= Required work =
[A] Answer these questions from the Pig script page:
(i) What web address is given for the MovieLens datasets?
(ii) What is the name of the jar file that the comment numbered 1 says to register?
(iii) According to the comment numbered 3, what is computed in order to compute the norm next?
[B] List every field named in the "as" clause of the load statement on the Pig script page, giving the type of each.

= Selected extract =
Use apache pig to process the MovieLens datasets --- recommend system
来源:互联网 发布:淘宝怎么找学位证办理 编辑:程序博客网 时间:2024/06/05 01:06
MovieLens datasets webset :
http://grouplens.org/datasets/movielens/
Pig script :
-- 1. register the jar file named piggybank.jar, use the function org.apache.pig.piggybank.storage.MyRegExLoader
register '/opt/ibm/biginsights/pig/contrib/piggybank/java/piggybank.jar';
-- 2. load source dataset into variable named source
source = load '/user/liuhuaj/ml10m/my.train.bz2' using org.apache.pig.piggybank.storage.MyRegExLoader('^(\\S+)::(\\S+)::(\\S+)::\\S+') as (userid:int, itemid:int, score:double);
-- 3. compute the score^2 in order to compute the norm next.

= Material provided =

DFT results

When cubic Rb2MnGeCl6 (Fm-3m) is calculated with r²SCAN+U+rVV10, the d_NN(Mn–Cl) is 2.51 Å, the d_NN(Ge–Cl) is 2.61 Å and the d_NN(Rb–Cl) is 3.62 Å.
When Na2Sb2(C2O4)F6 (C2/c) is calculated with HSE06, the theoretical lowest direct bandgap is 4.73 eV, the theoretical fundamental gap including spin–orbit effects is 4.63 eV and the theoretical minimum direct band gap with spin-orbit coupling is 4.73 eV.
We ran HSE06 on KZnAs (P63/mmc) and found that its theoretical E_gap is 1.24 eV.
We ran HSE06 on orthorhombic SrBeHf2N4 (Cmcm) and found that its theoretical lowest direct bandgap is 1.87 eV, its theoretical fundamental gap including spin–orbit effects is 1.54 eV and its theoretical minimum direct band gap with spin-orbit coupling is 1.88 eV.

= Solutions to the problems =
[A]
(i) The address given is http://grouplens.org/datasets/movielens/.
(ii) The jar file is named piggybank.jar.
(iii) The score^2 is computed.

[B] The fields are userid, of type int; itemid, of type int; and score, of type double.